On Wed, Feb 20, 2013 at 2:02 PM, Dan Asimov <dasimov@earthlink.net> wrote:
Let me add another sentence from that Science News article, since not quite knowing what either "finite order arithmetic" or "simple type theory" means, this clarified things for me:
----- McLarty recently showed that Fermat’s Last Theorem can be proven using the ordinary axioms of mathematics, and even a bit less. -----
The article's author seems to say that the ordinary axioms of mathematics means "set theory", which I take to mean the ZF axioms, apparently without AC.
I would very much doubt that it means ZF, rather than ZFC. Do you think that "the union of countably many countable sets is countable" is a theorem of ordinary mathematics? It's not a theorem of ZF (by "countable", I mean not a set in 1-1 correspondence with aleph-null, but a set that is not larger than aleph-null; it might be incomparable). Responses of the form "here's an informal proof that the countable union of countable sets is countable" don't show this is incorrect; they just show that informal mathematical reasoning of the sort you normally use makes unconscious use of at least a weak form of choice, such as countable choice. Unless you're an expert in the field, or actually formalize your proof, I don't trust intuitions that a proof can be formalized in ZF. Andy
--Dan
On 2013-02-20, at 10:04 AM, Fred W. Helenius wrote:
On 2/19/2013 10:54 AM, Henry Baker wrote:
Q about the proof of FLT:
I realize that Fermat himself wouldn't recognize Wiles's proof, but would Fermat recognize the assumptions?

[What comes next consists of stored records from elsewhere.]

Output of a DFT surrogate for materials that may not exist (not first-principles results).

We ran ML-DFT (r2SCAN) on TbCo2Ni2B [Cmm2] and found that its plasma frequency is 2.4 eV.

We ran ML-DFT (r2SCAN) on TiRu2Te [Fm-3m] and found that its plasma frequency is 2.5 eV.

When Ni3Be2 [P4/nmm] is calculated with ML-DFT (r2SCAN), the plasma frequency is 5.1 eV.

When EuPdScS3 [Cmcm] is calculated with ML-DFT (r2SCAN), the plasma frequency is 1.2 eV.

When Ti5Ta5P6 [Amm2] is calculated with ML-DFT (r2SCAN), the plasma frequency is 2.4 eV.

We ran ML-DFT (r2SCAN) on La4In14Cu5Ni2Rh [I41md] and found that its plasma frequency is 3.4 eV.

When Sc2HfPt9 [Pmmm] is calculated with ML-DFT (r2SCAN), the plasma frequency is 4.0 eV.

When V6PdAl [Pm-3] is calculated with ML-DFT (r2SCAN), the plasma frequency is 2.3 eV.

We ran ML-DFT (r2SCAN) on Ca5Ga2P [I4/mcm] and found that its plasma frequency is 2.0 eV.

When Sc3Ir2CuLi3 [P-62m] is calculated with ML-DFT (r2SCAN), the plasma frequency is 3.6 eV.

We ran ML-r2SCAN+rVV10 on Ba2Zn2Bi3 [C2/m] and found that its plasma frequency is 1.0 eV.

We ran ML-DFT (r2SCAN) on Cu4S3 [R-3] and found that its plasma frequency is 2.9 eV.

When Y4In3CuB16 [P6/mmm] is calculated with ML-DFT (r2SCAN), the plasma frequency is 3.9 eV.

When Zn3GaSn2BPt3 [R-3m] is calculated with ML-DFT (r2SCAN), the plasma frequency is 5.4 eV.

When Ti5Si2N8 [P-3m1] is calculated with ML-DFT (r2SCAN), the plasma frequency is 3.6 eV.

When Zr4BN3 [Cmcm] is calculated with ML-DFT (r2SCAN), the plasma frequency is 4.5 eV.

When Fe2Ni6MoRu2 [C2/c] is calculated with ML-DFT (r2SCAN), the plasma frequency is 2.9 eV.

When Hf4CBi2 [I4/mmm] is calculated with ML-r2SCAN+rVV10, the plasma frequency is 3.2 eV.

We ran ML-DFT (r2SCAN) on ZnRh2ScS8 [P2/m] and found that its plasma frequency is 2.1 eV.

We ran ML-DFT (r2SCAN) on ScZr4Au [P4/mmm] and found that its plasma frequency is 3.4 eV.

When Nb2TaRu5B2 [P4/mbm] is calculated with ML-DFT (r2SCAN), the plasma frequency is 3.0 eV.

We ran ML-DFT (r2SCAN) on Ba2Ni2Cu [R-3m] and found that its plasma frequency is 3.1 eV.

We ran ML-DFT (r2SCAN) on CuAgAu3 [C2/m] and found that its plasma frequency is 7.5 eV.

When SmTi3Zn13Ga [Pmn2_1] is calculated with ML-DFT (r2SCAN), the plasma frequency is 2.7 eV.

We ran ML-r2SCAN, from the Fermi surface on CuAs3 [R-3m] and found that its mean plasma frequency is 6.7 eV.

We ran ML-DFT (r2SCAN) on RhPt2B [Cm] and found that its plasma frequency is 5.4 eV.

We ran ML-DFT (r2SCAN) on MnW5 [Amm2] and found that its plasma frequency is 5.0 eV.

When Ba2Cd6P3 [P-62m] is calculated with ML-DFT (r2SCAN), the plasma frequency is 2.1 eV.

We ran ML-DFT (r2SCAN) on Sr6Nb3Ga7Ru3Rh [R-3m] and found that its plasma frequency is 2.2 eV.

We ran ML-r2SCAN+rVV10 on Ni2SnTe3 [Pc] and found that its plasma frequency is 3.3 eV.

When CaCu2Zn3 [Cmcm] is calculated with ML-DFT (r2SCAN), the plasma frequency is 5.0 eV.

We ran ML-DFT (r2SCAN) on Y6Mg6AgIr4Rh [Cm] and found that its plasma frequency is 2.9 eV.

I.e., does the Wiles proof require any "exotic" assumptions -- e.g., axiom of choice, generalized Riemann hypothesis, etc. ?
When I answered this yesterday, I cited a 2010 article by Colin McLarty. He's been busy since, and my newsfeed this morning contained a headline from Science News about his work: "A mathematician puts Fermat's Last Theorem on an axiomatic diet" (http://www.sciencenews.org/view/generic/id/348403/description/A_mathematicia...). It's a fluffy article based on work McLarty announced at the recent Joint Meetings; here's the abstract for that talk, "Grothendieck's cohomology founded on finite order arithmetic":
Despite rumors to the contrary, Grothendieck and others published proofs using Grothendieck universes, which are sets so large that ZF does not prove they exist. Number theorists to this day cite those published proofs. More conservative references avoid universes but still use far stronger set theory than the number theory requires, such as large amounts of replacement. We describe the issues and show how to formalize the entire Grothendieck apparatus at the strength of finite order arithmetic (simple type theory with infinity) and describes progress towards yet weaker foundations. (Received September 18, 2012)
So he claims to have shown that Grothendieck's universes are not needed, but he's still a long way from Peano arithmetic.